- _What to work on_
Your job is to copy every line in the material containing the word "heat".

- _Records to process_
· · · · ·

When Sn substituting for In (next to 2 As and 2 P) in In2Ga5P6As [P1] (1 in 4) is calculated with r2SCAN+rVV10 (remark: doubtful), the substitutional energy is 1.46 eV.

We ran PET-OMat-S (machine-learned potential) on the point defect Au_Ge in orthorhombic Cu2GeS3 [Imm2] (sublattice concentration 1/5) and found that its substitutional energy is 1.31 eV.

Simulation summary

DFT (PBE) run on PtPdSi2 (100) surface in Pmn2_1, t_film = 3.6 Å (remark: doubtful) finished: density of states within about 0.4 eV of the Fermi level = 0.547 states/eV per atom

Simulation summary

NaBiF4 (space group P4/mmm) / r2SCAN / m*_DOS (electrons): 0.53 m₀ / Nc at room temperature: 9.7e+18 cm⁻³ / energy separation between the two lowest conduction bands: 3.16 eV / hole effective mass: 3.6 m₀ / m*_DOS,h: 6.8 m₀ / NV (300 K): 4.5e+20 cm⁻³
LaPdAgGe2 (space group I-4m2) / r2SCAN / La-5d N(EF) per eV per La atom: 0.52 / La-4f N(EF) per eV per La atom: 0.089 / Pd-4d N(EF) per eV per Pd atom: 0.25 / Ag-4d N(EF) per eV per Ag atom: 0.075 / Ge-4s N(EF) per eV per Ge atom: 0.041 / Ge-4p N(EF) per eV per Ge atom: 0.33
Pr4Si3S12 (space group R3c) / r2SCAN / effective mass of holes in the a–b plane: 3.0 m₀ / c-axis hole mass mh,c: 2.3 m₀
GeTeSe (space group C2/m) / r2SCAN+rVV10 / mean Bader charge on germanium atoms: 0.68 e / mean Bader charge on tellurium atoms: -0.14 e / mean Bader charge on selenium atoms: -0.54 e
Ni3InSnS2 (space group R-3m) / r2SCAN / intensity reflection coefficient at 450 nm: 37 % / intensity reflection coefficient at 550 nm: 43 % / intensity reflection coefficient at 633 nm: 46 % / intensity reflection coefficient at 650 nm: 46 %
La8Cu2In (space group C2/m) / r2SCAN / perceptual lightness L*: 85 / a* coordinate in CIELAB color space: -2 / CIE 1976 b* coordinate: 4 / CIELAB chroma: 4
VCr2 (space group I4/mmm) / r2SCAN / ε′(633 nm): 23 / Im(ε) at 633 nm: 26
HgWCl6 (space group C2/m) / r2SCAN+U+rVV10 / Hg 5d electron count per atom (filled states): 10 / band center ε_5d − E_VBM of occupied Hg states: -6.29 eV / W 5d electron count per atom (filled states): 4.3 / Cl 3p electron count per atom (filled states): 5.4 / band center ε_3p − E_VBM of occupied Cl states: -3.34 eV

Simulation summary

1. cubic perovskite BaSiO3 (Pm-3m): HSE electron band mass 0.26 m0
2. Ta2Si3C5 (P3m1), -2.25% uniaxial strain along [0001]: r²SCAN mean lateral strain ε_lat 0.483 %
3. NbAs (I4_1md, #109), -2% (110) biaxial strain: r²SCAN lattice constant a 3.437 angstrom, c-axis length 11.55 angstrom, ρ 8.173 g/cm3, nearest-neighbor distance averaged over all atoms 2.574 angstrom, shortest bond length from As to its first coordination sphere 2.574 angstrom, first-shell As bond distance (max.) 2.639 angstrom [experiment: unstrained NbAs (I41md): a = 3.453, c = 11.672 Å; unstrained NbAs (tetragonal, I41md): density = 7.93 g/cm³]
4. InSnSb2 (Cmmm, #65): r²SCAN heat of formation 0.0 eV atom⁻¹
5. SrCuO6I (P312): HSE average volume per atom 14 Å³/atom
6. ScAl4Sb5 (I-4, #82): r²SCAN (remark: doubtful) electron band mass 0.66 m0
7. Rb3AuI2 (Immm, #71): LDA average volume per atom 42 Å³/atom
8. SrYAu2Cu2 (P-3m1, #164): LDA average volume per atom 20 Å³/atom
9. Ru2NiAl3 (P-3m1, #164), +1.5% (0001) biaxial strain: vdW-DF3-opt2 average volume per atom 13 Å³/atom
10. TiCoAl (I4mm, #107), ε_[001] = -1.5%, uniaxial: HISS calculated energy gap 0.0 eV
11. La2Au2Zn4InGa (C222, #21): AM05 heat of formation -0.5 eV atom⁻¹
12. D019 Fe3Ga, +0.8% (10-10) biaxial strain: HSE D(E) averaged from about 0.2 eV below to about 0.2 eV above EF 0.396 states/eV per atom, near-EF spin polarization -29.81 %, maximum spin magnetic moment on a single atom 3.095 μB [experiment: unstrained Fe3Ga (Fm-3m): ordered moment = 1.7 μB (for Fe)]
13. Ca6Sn2O (Fm-3m, #225): SG4 average volume per atom 26 Å³/atom
14. NbWSSe3 (P3m1, #156), +0.8% (0001) biaxial strain: r2SCAN+D3(BJ) lattice strain Δd/d0 of the (0001) planes -0.253 %
15. GaAl3N3P (Amm2, #38): vdW-DF2 (remark: without LO-TO splitting) ω_max(Γ) 564 cm^-1
16. Cd2HgZnSe4 (R3m, #160): PET-MAD-S 1.6 (machine-learned potential) B0 50 GPa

Calculated properties

HSE06 run on ordered CdIn1.5Ga0.5O4 [R-3m] finished: calculated band gap = 2.59 eV
revTPSS run on ordered In0.75Al0.25P0.75Sb0.25 [R3m], under +3.38% shear between [0001] and [11-20] finished: calculated band gap = 0.00 eV
LDA run on NbNi2Al3 [P4/mmm] finished: calculated band gap = 0.00 eV
SOGGA run on Li3Tl [Fm-3m], under 1.5 GPa pressure finished: calculated band gap = 0.00 eV
r2SCAN+rVV10 run on C-type lutetium pyrosilicate finished: calculated band gap = 5.23 eV [expt.: optical gap 7.15 eV (10 K, exciton peak in synchrotron VUV luminescence excitation)]
r2SCAN run on PbCd2SeTe2 [Cm], uniaxial strain ε = +1.5% along [010] finished: calculated band gap = 1.59 eV
HSE06 run on Cd2Ga2O5 [R3m], keeping the Cd2In2O5 lattice finished: calculated band gap = 1.24 eV
rVV10 run on SbO2 (diantimony tetroxide) [C2/m] finished: calculated band gap = 1.73 eV [expt.: SbO2 (Pna21): band gap 3.26 eV (powder, UV-vis absorption at room temperature)]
DFT results

MgZnGa2Al2O8 [Imm2], neutral magnesium on the gallium site, 28-atom cell, μ_i = μ_i(pure element) | DFT-PBEsol | formation energy 0.56 eV
GaAl2As3 [Pmn21], (100) surface, 6.0 Å film | HISS | theoretical lowest direct bandgap 1.522 eV
InGa3 [I4/mmm], (100) surface plane, 4.1 Å thick film | DFT-PBEsol | surface formation energy 0.68 J m-2
4H-zinc monosulfide, tungsten on the zinc site (site 1 of 2), 1/16 substitution | DD-RSH-CAM | theoretical largest eigenvalue gap in the neighborhood of the Fermi level 2.198 eV | theoretical E_gap (HOMO-LUMO) 1.461 eV; vs experimental value: undoped ZnS (4H, P63mc): band gap = 3.85 eV
Pd3Si4 [C2/m] | DFT-PBEsol | V/N 15.5 Å3/atom
Sc8Te [P-62m], (10-10) surface plane, 7.2 Å thick film | DFT-HSE06 | workfunction 3.41 eV
Al5NP3As [Imm2] | DFT-PBEsol | a 3.764 Å | b 3.769 Å | c lattice constant 25.83 Å | ρ_calc 2.871 g/cm3 | average nearest-neighbor distance ⟨d_NN⟩ 2.257 Å | shortest interatomic distance 2.030 Å
Pd5Ni [P4/mmm], (101) surface plane, 10.6 Å thick film | DFT (LDA) | N(E) within ~0.2 eV of E_F 1.991 states/eV per atom | near-E_F spin polarization -35.88 % | maximum atom-resolved spin moment 0.904 μ_B
Rb2KCoH6 [Fm-3m] | r²SCAN+rVV10 (remark: doubtful: it includes the strain energy of another functional's geometry) | E_form -0.31 eV/atom
RuRhNi3 [Cm] | DFT-r2SCAN | ρ_calc 10.71 g/cm3 | average nearest-neighbor distance ⟨d_NN⟩ 2.510 Å | a 7.996 Å | b 3.591 Å | c lattice constant 5.684 Å | lattice parameter β (conventional cell) 133.8 degrees
Sr3MgIn [C2/c], cadmium on the indium site, 1/6 substitution | DFT-PBEsol | a 5.774 Å | b 22.10 Å | c lattice constant 5.770 Å | average distance from the impurity site to the 8 nearest atoms 3.498 Å | relative change in mean atomic volume 0.084 %
Ca2Ru3CoB4 [P-4m2], nitrogen on the boron site (next to 4 Ru), 1/16 substitution | optB88-vdW | N(E) within ~0.4 eV of E_F 0.466 states/eV per atom
Mg5Sc4 [I4/mmm], (110) surface plane, 13.3 Å thick film | DFT-r2SCAN | surface formation energy 1.30 J m-2
Zr3O [P6_322], rhenium on the zirconium site, 1/18 substitution | TM | N(E) within ~0.4 eV of E_F 0.661 states/eV per atom
Ti2VO5 [C2/c] | DFT-r2SCAN | maximum atom-resolved spin moment 1.990 μ_B
Ag16Al15Sn [R3m] | r²SCAN+D3(BJ) (remark: doubtful) | N(E) within ~0.4 eV of E_F 0.258 states/eV per atom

· · · · ·

- _Output_
4. InSnSb2 (Cmmm, #65): r²SCAN heat of formation 0.0 eV atom⁻¹
11. La2Au2Zn4InGa (C222, #21): AM05 heat of formation -0.5 eV atom⁻¹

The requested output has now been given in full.